Radial Distribution Function

An ImageJ macro that calculates the radial distribution function (RDF) of particle centers. Needs the Radial_Profile plugin.

The macro is based on the calculation of the autocorrelation via the Fourier transform, but it does not assume periodic boundary conditions. It increases the image size to a value large enough to avoid any influence of the 'periodic' nature of the FFT and corrects for finite-size effects (edge effects) that would occur because particles close to the edge necessarily have fewer distant neighbors than particles near the center (this correction is exact in case of very small particles only; it has limited accuracy for large particles).

For the autocorrelation of the image (all pixels, not only the centers) see the Radially Averaged Autocorrelation macro.

1. Install “Radial Profile” plugin from http://rsb.info.nih.gov/ij/plugins/radial-profile.html.
2. Copy and paste the code below into a text file and save it as RadialDistributonFunction.txt (.txt extension is required).
3. ImageJ > Plugins > Macros > Install (select the file created in previous step).

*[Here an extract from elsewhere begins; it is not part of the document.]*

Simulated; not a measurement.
{"step": "Al(N(CH3)2)2(EtCp)* → Al(N(CH3)2)(EtCp)* + N(CH3)2*", "abbreviations": {"EtCp": "ethylcyclopentadienyl, C7H9"}, "face": "IrAl(110)", "about": "Part of a network of reactions for the thermal atomic layer deposition of IrAl on itself. The slab was cut from the crystal at rev-vdW-DF2's lattice (a = 3.006 Å), and is 6.5 Å thick, with its lowest 50% of atoms held and Al and Ir outermost. In rev-vdW-DF2 it had the lowest surface energy, by only 1 to 3%, of 8 endings of 5 low-index faces that aren't polar, each in its smallest cell, at chemical potentials midway between those of the film's equilibria with its two neighbouring solids. In rev-vdW-DF2's tests of this slab with Cl, CO and an adatom, a finer k-mesh than the energies' moved an energy of adsorption by up to 0.04 eV (2.2%), a wider cell (where the site was the same) by 0.02 eV (1.0%), and more held layers by 0.08 eV (4.1%), where the percentages are of those energies' mean size.", "method": "Plane-wave PAW DFT in our DFT code. rev-vdW-DF2 made the structures and vibrations, from starts that learned potentials proposed, and r²SCAN+rVV10, optB88-vdW and RPBE are single points on those structures. optB88-vdW is close kin to rev-vdW-DF2, so their agreement shows little, and RPBE has no dispersion, so it binds large fragments too weakly. A star marks what is adsorbed. Each fragment is alone in its cell on a clean face, where a film that grows is crowded and rough. Energies are electronic, with no zero-point energy unless they say so. The slab is Al56Ir56, with its lowest 56 atoms held, in a cell of 1.79 nm² by 25 Å, with a dipole correction. Its k-mesh is 2×2 shifted for structures and 2×2 shifted for energies, which are extrapolated from a Gaussian smearing of 0.2 eV. Each energy had a search for lower electronic states. rev-vdW-DF2's also tested for a magnet, and the other methods have spin only where it found one. Reactants and products are each at their lowest found, and apart, from runs that aren't among those timed here. Free molecules and solids were relaxed in rev-vdW-DF2 too, in cells and meshes of their own, and each method has one cutoff for them and the slab. Atoms count as bonded within 1.22 times the sum of their covalent radii plus 0.1 Å, and hollows of different stacking aren't told apart.", "search": "The learned potential PET-MAD began 18 scans and 40 guesses with the bonds half made, and refined the lowest, which it also tried at 24 other places. Another learned potential climbed from 32 copies of the lowest tops. DFT tried 1 of the lowest paths, and a lower one may exist. Moves between sites and conformers are taken to be faster than the step. One calculator jumped between all these structures, which is the likely cause of any warning on its trajectory's energy.", "known_errors": ["Against 15 barriers of small molecules on Ru, Rh, Ir and NiAl, derived from measurements (three are those of functionals that match molecular beams, one of them RPBE), the mean absolute error was 0.41 eV (46% of the mean size) in rev-vdW-DF2, 0.50 (55%) in r²SCAN+rVV10, 0.35 (39%) in optB88-vdW and 0.16 (18%) in RPBE. On average rev-vdW-DF2 put the 7 from the gas 0.56 eV (77%) too low, the 5 splittings on the surface 0.29 eV (31%) too low and the 3 recombinations 0.28 eV (22%) too high. In rev-vdW-DF2, 29 differences between them of over 0.2 eV (0.87 on average) were 58% off, and 86% had the right sign. So rev-vdW-DF2 missed our pass mark (0.2 eV and 25%, with differences under 50% off and 85% right in sign). RPBE met it. Trends between faces are barely tested. No measured case had a halogen, a precursor or a large ligand, or was on Mo or a silicide.", "In all 26 whole reactions that were checked against tabulated enthalpies (of metal halides, carbonyls and RuO₄), all four methods put the way from the gaseous precursor to the film too far uphill, by a mean 1.6 to 1.9 eV a molecule (47% to 57% of the mean size). Their spread doesn't show this error, and how it's shared among the steps is unknown.", "A random 162 steps were searched again on PET-MAD alone, about three times as hard and from another seed. In rev-vdW-DF2 its top was over 0.1 eV lower (about 14% of a typical barrier) in 24, and that much higher in 11. Only 10 of the lower ones were converged saddles that lead to the products, and those were at most 0.5 eV lower.", "As a test of the program alone, VASP made r²SCAN+rVV10 single points on the same structures for 83 steps of smaller fragments without spin. Its barriers differed from our DFT code's by a mean 0.003 eV (0.5% of their mean size), and by at most 0.01."], "outcome": "The top is a saddle that was converged on DFT's forces, with a negative curvature along its mode. DFT relaxations from its two sides gave the structures before and after it.", "top_above_the_reactants_eV": {"rev-vdW-DF2": 1.09, "r²SCAN+rVV10": 1.15, "optB88-vdW": 1.11, "RPBE": 1.06, "range": "0.09 eV, 8% of their mean size (0.06 eV without RPBE)"}, "top_above_the_free_molecule_eV": {"rev-vdW-DF2": -2.51, "r²SCAN+rVV10": -3.04, "optB88-vdW": -2.24, "RPBE": 0.06, "range": "3.10 eV, 158% of their mean size (0.80 eV without RPBE)", "signs": "differ"}, "reaction_energy_eV": {"rev-vdW-DF2": -0.01, "r²SCAN+rVV10": -0.01, "optB88-vdW": 0.04, "RPBE": -0.23, "range": "0.27 eV, of values near zero (0.05 eV without RPBE)", "signs": "differ"}, "rates": {"about": "By transition-state theory, at kT/h over the highest in free energy of the top and the two sides, with no tunnelling, diffusion or count of equivalent paths. Where two fragments meet, a constant is per site, and is to be multiplied by both coverages. The adsorbate's atoms vibrate harmonically on a rigid slab, with imaginary modes and those under 50 cm⁻¹ raised to that, which understates the entropy of what is loosely bound.", "°C": [200, 300, 400], "forward": {"rev-vdW-DF2_zero_point_change_to_the_top_eV": -0.05, "rev-vdW-DF2_prefactor_over_the_top_at_300_°C_per_s": "1.0e+13", "log10_rate_constant_per_s": {"rev-vdW-DF2": [1.9, 3.9, 5.3], "r²SCAN+rVV10": [1.3, 3.4, 4.9], "optB88-vdW": [1.7, 3.7, 5.1], "RPBE": [2.2, 4.2, 5.5], "range": [0.9, 0.8, 0.6], "range_without_RPBE": [0.6, 0.5, 0.4]}}, "backward": {"rev-vdW-DF2_zero_point_change_to_the_top_eV": -0.02, "rev-vdW-DF2_prefactor_over_the_top_at_300_°C_per_s": "2.8e+12", "log10_rate_constant_per_s": {"rev-vdW-DF2": [1.0, 3.0, 4.4], "r²SCAN+rVV10": [0.4, 2.5, 4.0], "optB88-vdW": [1.2, 3.2, 4.6], "RPBE": [-1.1, 1.3, 3.0], "range": [2.3, 1.9, 1.6], "range_without_RPBE": [0.8, 0.7, 0.6]}}, "from_the_gas": {"about": "Of an ideal gas that is trapped at every collision, and then either leaves or takes this step, on 15 sites a nm².", "collisions_per_site_and_s_at_10_Pa": [5600.0, 5100.0, 4700.0], "log10_chance_per_collision": {"rev-vdW-DF2": [0.0, 0.0, 0.0], "r²SCAN+rVV10": [0.0, 0.0, 0.0], "optB88-vdW": [0.0, 0.0, 0.0], "RPBE": [-9.1, -9.0, -8.8], "range": [9.1, 9.0, 8.8], "range_without_RPBE": [0.0, 0.0, 0.0]}}}, "in_rev-vdW-DF2": {"apart": {"Al(N(CH3)2)2(EtCp)*": "Al to 1 Al and 2 Ir; C to 1 Ir (×4); C to 1 Al; N to 1 Ir", "Al(N(CH3)2)(EtCp)*": "Al to 2 Al and 2 Ir; C to 1 Ir (×4); C to 1 Al", "N(CH3)2*": "N to 1 Al and 1 Ir"}, "along_the_path": {"before": {"eV_against_the_top_on_the_structures_mesh": -1.09, "parting_Al1–N22_Å": 1.95, "bonded": "Al to 1 Al and 2 Ir; C to 1 Ir (×4); C to 1 Al; N to 1 Ir"}, "top": {"eV_against_the_top_on_the_structures_mesh": 0.0, "parting_Al1–N22_Å": 2.47, "bonded": "Al to 1 Al and 2 Ir; C to 1 Ir (×4); C to 1 Al; N to 1 Al and 1 Ir"}, "after": {"eV_against_the_top_on_the_structures_mesh": -0.56, "parting_Al1–N22_Å": 3.38, "bonded": "Al to 1 Al and 2 Ir; C to 1 Ir (×4); C to 1 Al; N to 1 Al and 1 Ir"}}, "at_the_top": {"bonds_to_the_slab_Å": {"Al1–Ir(s)": [2.5, 2.69], "Al1–Al(s)": [2.61], "C9–Ir(s)": [2.26], "C10–Ir(s)": [2.23], "C12–Al(s)": [2.27], "C14–Ir(s)": [2.21], "C16–Ir(s)": [2.21], "N22–Ir(s)": [2.29], "N22–Al(s)": [2.39]}, "own_bonds_Å": {"C2–C6": 1.52, "C6–C9": 1.52, "C9–C10": 1.45, "Al1–C12": 2.18, "C10–C12": 1.52, "C12–C14": 1.52, "C9–C16": 1.51, "C14–C16": 1.45, "Al1–N22": 2.47, "C18–N22": 1.48, "N22–C23": 1.48, "Al1–N31": 1.82, "C27–N31": 1.45, "N31–C32": 1.45}, "bader_charge_e": -0.28, "bader_charges_e": {"Al1": 2.2, "C2": 0.02, "C6": 0.04, "C9": -0.12, "C10": -0.14, "C12": -0.71, "C14": -0.13, "C16": -0.16, "C18": 0.31, "N22": -1.22, "C23": 0.29, "C27": 0.36, "N31": -1.38, "C32": 0.35}, "work_function_eV": {"clean": 5.18, "with_it": 4.3}, "d_band_centre_of_the_bonded_atoms_when_clean_eV": -1.7, "largest_move_of_a_slab_atom_Å": 0.18, "wavenumbers_cm-1": "288i 70 75 80 90 101 102 114 133 146 158 168 179 192 196 228 235 243 251 253 268 278 287 297 307 314 358 400 401 449 472 548 582 615 624 754 765 825 863 867 880 928 945 960 968 973 997 1002 1026 1031 1051 1057 1063 1078 1086 1091 1098 1120 1138 1149 1169 1175 1233 1243 1250 1289 1321 1348 1366 1377 1386 1393 1407 1413 1417 1419 1421 1423 1427 1432 1443 1447 1449 1468 2820 2825 2864 2872 2876 2879 2880 2899 2907 2909 2917 2931 2964 2968 2980 2985 3016 3019 3041 3053 3059", "structure_Å": "Al1 0.00 0.00 1.90; C2 5.16 -2.71 3.33; H3 6.00 -3.17 3.88; H4 5.59 -2.17 2.47; H5 4.69 -1.96 3.99; C6 4.17 -3.78 2.90; H7 4.70 -4.63 2.43; H8 3.68 -4.20 3.80; C9 3.03 -3.31 2.00; C10 2.56 -1.94 1.98; H11 3.14 -1.15 2.46; C12 1.05 -1.90 2.17; H13 0.87 -1.66 3.24; C14 0.63 -3.34 1.94; H15 -0.30 -3.69 2.41; C16 1.80 -4.19 1.92; H17 1.82 -5.17 2.41; C18 -2.94 -1.24 2.79; H19 -2.35 -1.26 3.73; H20 -2.85 -2.21 2.29; H21 -4.00 -1.09 3.06; N22 -2.47 -0.14 1.91; C23 -2.67 1.12 2.66; H24 -2.19 1.99 2.18; H25 -3.75 1.37 2.75; H26 -2.25 1.03 3.67; C27 0.02 0.10 4.82; H28 -0.16 -0.98 4.72; H29 -0.86 0.52 5.36; H30 0.89 0.23 5.50; N31 0.24 0.74 3.54; C32 0.47 2.16 3.72; H33 -0.41 2.68 4.16; H34 1.33 2.34 4.40; H35 0.70 2.64 2.76; Al(s) 0.87 -1.51 -0.05; Ir(s) -1.60 -0.71 -0.14; Ir(s) 0.85 1.10 -0.18; Ir(s) 3.30 -2.42 -0.06; Ir(s) 0.91 -4.12 -0.10; Al(s) -4.03 0.20 0.13"}}, "notes": ["Whatever has over nine atoms other than H is in a wider cell than the rest. Each energy is taken against its own cell's clean slab.", "No barrier was sought between the gas and its adsorbed state."], "run_times": ["a search for a fragment's poses with the learned potential PET-MAD (147 atoms): 3,799 s on 16 vCPUs (Intel Xeon).", "a search for a step's saddles with the learned potential PET-MAD (147 atoms): 2,400 s on 16 vCPUs (Intel Xeon).", "rev-vdW-DF2 search for a saddle and its ends in our DFT code, with the learned potential PET-MAD choosing the steps (147 atoms): 822 s on 16 vCPUs (AMD EPYC).", "rev-vdW-DF2 relaxation of a slab in our DFT code (112 atoms): 81 s on 16 vCPUs (AMD EPYC).", "rev-vdW-DF2 single point on a slab in our DFT code, with a search for lower electronic states, 3 runs (112 to 147 atoms): 57 to 683 s each on 16 vCPUs (AMD EPYC, Intel Xeon).", "r²SCAN+rVV10 single point on a slab in our DFT code, with a search for lower electronic states, 2 runs (112 to 147 atoms): 227 to 245 s each on 16 vCPUs (AMD EPYC).", "optB88-vdW single point on a slab in our DFT code, with a search for lower electronic states, 2 runs (112 to 147 atoms): 66 to 75 s each on 16 vCPUs (AMD EPYC).", "RPBE single point on a slab in our DFT code, with a search for lower electronic states, 2 runs (112 to 147 atoms): 50 to 64 s each on 16 vCPUs (AMD EPYC).", "searches for saddles and their ends with a learned potential, and not DFT (147 atoms): 35 s on one shared H100.", "rev-vdW-DF2 force constants of an adsorbate by finite differences in our DFT code, 6 runs (147 atoms): 913 to 1,964 s each on 16 vCPUs (AMD EPYC, Intel Xeon)."]}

1. Open a binary or 8-bit image/stack with dark particles on a light background. Grayscale/RGB images are OK. For binary images/stacks, the macro does not care whether “black background” is selected in Process>Binary>Options.
2. On the ImageJ console, click Process > Find Maxima (this opens up a dialog box). Select the following options (Single Points, Exclude edge maxima, Light Background and Preview pont selection) and adjust the noise threshold until all the particles are accurately selected. Note down the optimal noise threshold. If you cannot find a threshold that works reliably, your image may need further processing before the RDF is computed. In some cases generating particle analysis masks or applying gaussian blur filters may help. For binary images, this threshold check step may be skipped and the default value (10) used in the next step.
3. Click on the image of interest and invoke the macro dialog using the F5 keyboard key OR click Plugins>Macro>Radial Distribution Function on the main ImageJ console. Enter the Noise Threshold level from Step 2, modify the other settings as required, and click OK to start analyzing your file.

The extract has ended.